The further that we get into the film, the more silly it becomes. People begin to believe that they can bring down this ultra-smart network with some lame plans, all while being surrounded by technology that Will could easily tap into. The filmmakers try to make this third act as grand as possible. Even when considering how large of a scale this film is playing on, it really doesn't utilize that to its advantage. Rather, it feels as if it's playing on an unfortunately small scale in the same relative locations. One of the biggest issues remains clear from the beginning of the second act through to when the credits begin rolling. The pacing is absolutely horrendous. This film drags at the speed of a snail, as it tries to juggle character development, plot progression, heavy social commentary, and even some action scenes, all at the same time. Ultimately, it doesn't manage to succeed at any of them.
The best thing about Transcendence is the cast. This will surely be the factor that will draw some audiences into cinema seats. While Johnny Depp doesn't seem very interested in the material through the second half of the film, he's quite captivating through the first half. Before we only see him on large monitors, he handles the character of Dr. Will Caster rather well. Rebecca Hall is surely the strongest asset to the film in the role of Evelyn Caster. While some audiences might become a little agitated with her character, she breathes life into Evelyn to the best of her ability. While this isn't her strongest performance, she still manages to steal every scene that she's featured in. She's always convincing, even when the dialogue takes a turn for the worst. Paul Bettany is decent as Max Waters, even though his character doesn't get as much of a chance to shine. Cillian Murphy is a welcome addition as Agent Buchanan, although Morgan Freeman is too much of a predictable choice to play Joseph Tagger. Even though he's a strong actor, I have difficulty taking him seriously. He plays Morgan Freeman extremely well, but I'd prefer to see more of the dynamics that I know that he has.
Considering the fact that this is the directorial debut from master cinematographer Wally Pfister, it isn't crazy to expect a great sense of visuals. This holds true especially when considering his resumé includes titles such as The Dark Knight and The Prestige. There are most certainly a few interesting shots, although they're few and far apart. Otherwise, this looks like your typical Hollywood feature. There's a lot of CG work, although the majority of it actually looks pretty decent. If you're looking for a strong audio track, then you will be sure to receive that. There is a strong sense of realism here with the high usage of each and every speaker in the cinema.

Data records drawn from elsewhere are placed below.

{"formula": "orthorhombic PtSi", "sg": "Pnma", "case": "(001) surface, 11.8 Å film", "xc": "PBEsol", "work function [eV]": 4.8, "observed": "PtSi (Pnma): work function 5.4 eV (300 K)"}
{"formula": "monoclinic BiSb3Te6", "sg": "Cm, monoclinic", "case": "neutral vacancy on the tellurium sublattice (V(Te)) (next to 2 Bi), 30-site supercell", "xc": "PBE+D3", "remark": "doubtful: the average over energy may be far from the value at the Fermi level itself, and can even change the other way", "density of states within about 0.4 eV of the Fermi energy [states/eV per atom]": 0.183}
{"formula": "LiAlS2", "sg": "R3m", "case": "(11-20) surface, 7.6 Å film", "xc": "PBE+D3(BJ)", "electron affinity χ [eV]": 3.7}
{"formula": "Ga3PBi2", "sg": "Imm2", "case": "(100) surface, 6.4 Å film", "xc": "PBEsol", "work function [eV]": 4.6}
{"formula": "tetragonal tin(II) tungstate", "sg": "I4_1md, tetragonal", "case": "(110) surface plane, 9.5-Å-thick slab", "xc": "optB86b-vdW", "electron affinity χ [eV]": 4.4}
{"formula": "cubic CeLaMg2", "sg": "Fm-3m, cubic", "case": "(110) surface plane, 5.4-Å-thick slab", "xc": "WC", "density of states within about 0.2 eV of the Fermi energy [states/eV per atom]": 2.711, "DOS spin polarization near EF [%]": 46.01, "largest on-site spin moment [μ_B]": 0.814}
{"formula": "c-elemental silicon", "case": "neutral vacancy (V(Si)), 32-site supercell", "xc": "HSE03", "remark": "doubtful", "total spin magnetic moment of the cell [μ_B]": 0.500, "largest on-site spin moment [μ_B]": 0.039}
{"formula": "orthorhombic Al3SnTiW", "sg": "Fdd2, orthorhombic", "xc": "PET-OMAD-S (machine-learned potential)", "ΔHf [eV/atom]": 0.1}
{"formula": "Co", "sg": "Fm-3m", "case": "(001) surface, 8.7 Å film", "xc": "PBEsol", "density of states within about 0.2 eV of the Fermi energy [states/eV per atom]": 1.155, "DOS spin polarization near EF [%]": -75.78, "largest on-site spin moment [μ_B]": 1.897}
{"formula": "monoclinic ordered W0.5Mo0.5S1.25Se0.75", "sg": "Cm, monoclinic", "case": "indium substituting for molybdenum (In(Mo)) (next to 5 S and 1 Se), 1 of 4 replaced", "xc": "PBE", "remark": "doubtful: it includes the strain energy of another functional's geometry", "ΔE_sub [eV]": 5.0}
{"formula": "4H-stannic sulfide", "sg": "P6_3mc, hexagonal", "case": "free-standing 2D crystal, 4 layers thick", "xc": "HSE06@PBE", "remark": "doubtful", "ionization potential (IP) [eV]": 7.2, "observed": "SnS2 (P-3m1): ionisation energy 6.54 eV"}
{"formula": "ScInAlN3", "sg": "P3m1", "case": "Ti substituting for In, under -1.5% of biaxial strain in the (0001) plane, 1 in 4", "xc": "PBEsol", "remark": "doubtful", "total spin magnetic moment of the cell [μ_B]": 0.120, "largest on-site spin moment [μ_B]": 0.077}
{"formula": "wurtzite zinc telluride", "sg": "P6_3mc, hexagonal", "case": "(10-10) surface plane, 15.1-Å-thick slab", "xc": "WC", "theoretical smallest direct gap [eV]": 1.427, "observed": "ZnTe (P63mc): band gap 2.3 eV (nanostructure, micro-photoluminescence of single nanowires at room temperature)"}
{"formula": "chalcopyrite AISe", "case": "(110) surface plane, 8.6-Å-thick slab", "xc": "PBE", "electron affinity χ [eV]": 4.5}
{"formula": "tetragonal CGe2O2", "sg": "I-4m2, tetragonal", "xc": "PBE+D3(BJ)", "mean atomic volume [A^3/atom]": 12}
{"formula": "orthorhombic copper germanium selenide", "sg": "Imm2, orthorhombic", "case": "(100) surface plane, 6.0-Å-thick slab", "xc": "r2SCAN", "specific surface energy [J/m^2]": 0.4}
{"formula": "cubic elemental iron", "sg": "Fm-3m, cubic", "case": "(001) surface plane, 8.5-Å-thick slab", "xc": "PBEsol", "remark": "doubtful", "mean nearest-neighbor separation [Å]": 2.355, "z_max − z_min of the slab's atomic positions [Å]": 6.668, "shortest interatomic distance [Å]": 2.342}
{"formula": "monoclinic C6HfNbTa4", "sg": "P2/m, monoclinic", "xc": "PBEsol", "length of lattice vector a [Å]": 5.474, "lattice constant b [Å]": 3.161, "lattice constant c [Å]": 7.733}
{"formula": "Sc2ZrAs2Se2", "sg": "Pmmm", "xc": "LDA", "density of states within about 0.4 eV of the Fermi energy [states/eV per atom]": 0.359}
{"formula": "monoclinic O8SiTiZr2", "sg": "C2/m, monoclinic", "xc": "MACE-MPA-0 (machine-learned potential)", "ΔHf [eV/atom]": -3.1}
{"formula": "monoclinic ordered In0.5Al0.25Ga0.25Se0.5Te0.5", "sg": "Pm, monoclinic", "xc": "PET-OMat-S+D3(BJ) (machine-learned potential)", "mean atomic volume [A^3/atom]": 30}
{"formula": "HfZrSnSe6", "sg": "P312", "xc": "PET-OMat-S+D3(BJ) (machine-learned potential)", "bulk elastic modulus [GPa]": 38}
{"formula": "rhombohedral Al2Ga2GePd", "sg": "R3m, rhombohedral", "case": "(11-20) surface plane, 8.6-Å-thick slab", "xc": "MACE-MPA-0 (machine-learned potential)", "specific surface energy [J/m^2]": 0.7}
{"formula": "chalcopyrite Ga0.5Al0.5P", "case": "neutral phosphorus-on-gallium antisite defect (P(Ga)), 32-atom host supercell, chemical potentials taken from the elemental phases", "xc": "SevenNet-0 (machine-learned potential)", "defect formation energy [eV]": 1.4}
{"formula": "monoclinic zinc tungsten oxide", "case": "(001) surface plane, 12.3-Å-thick slab", "xc": "PBEsol", "theoretical E_gap [eV]": 2.7}
{"formula": "hexagonal Co3Ge2SiTi3", "sg": "P-6, hexagonal", "xc": "MACE-MPA-0 (machine-learned potential)", "bulk elastic modulus [GPa]": 181}
{"formula": "orthorhombic BaO6PbTi2", "sg": "Imm2, orthorhombic", "xc": "revPBE", "mean atomic volume [A^3/atom]": 14}
{"formula": "hexagonal ordered Hf0.5Zr0.5N", "sg": "P-6m2, hexagonal", "case": "(11-20) surface plane, 6.3-Å-thick slab", "xc": "PBEsol", "work function [eV]": 3.8}
{"formula": "orthorhombic titanium monosilicide", "sg": "Cmmm, orthorhombic", "case": "(100) surface plane, 5.5-Å-thick slab", "xc": "PBE", "mean nearest-neighbor separation [Å]": 2.647, "z_max − z_min of the slab's atomic positions [Å]": 3.699, "shortest interatomic distance [Å]": 2.639}
{"formula": "tetragonal ordered BaHf0.5Zr0.5O3", "sg": "P4/mmm, tetragonal", "case": "indium substituting for hafnium (In(Hf)), 1 of 4 replaced", "xc": "RPBE", "remark": "doubtful", "total spin magnetic moment of the cell [μ_B]": 0.019, "largest on-site spin moment [μ_B]": 0.001}
{"formula": "Mo2W", "case": "slab cut parallel to the (010) plane, approx. thickness: 9 Å, orientation: {110} (parent cubic basis), substitution: Re for outermost Mo", "xc": "PBEsol", "density of states within about 0.2 eV of the Fermi energy [states/eV per atom]": 0.929}
{"formula": "trigonal AlB3GaInN3P3", "sg": "P3, trigonal", "xc": "BLYP", "reciprocal of the direction-averaged inverse hole effective mass [m0]": 0.432}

Perhaps one of the most disappointing aspects of Transcendence is the potential that it once held. There is an interesting premise with crucial social commentary hidden underneath the massive flood of issues. However, it becomes increasingly difficult to see that with this whirlwind of problems. This film seems confused as to whether it wants to be an intense drama with large consequences, or a large-scale science fiction picture. The filmmakers should have chosen one and run with it. The pacing is incredibly slow, making the film feel much longer than it actually is. Rebecca Hall is surely the best aspect of this film, but one strong performance doesn't save an entire movie. Transcendence fails to transcend due to a dull and sloppy execution. Skip it.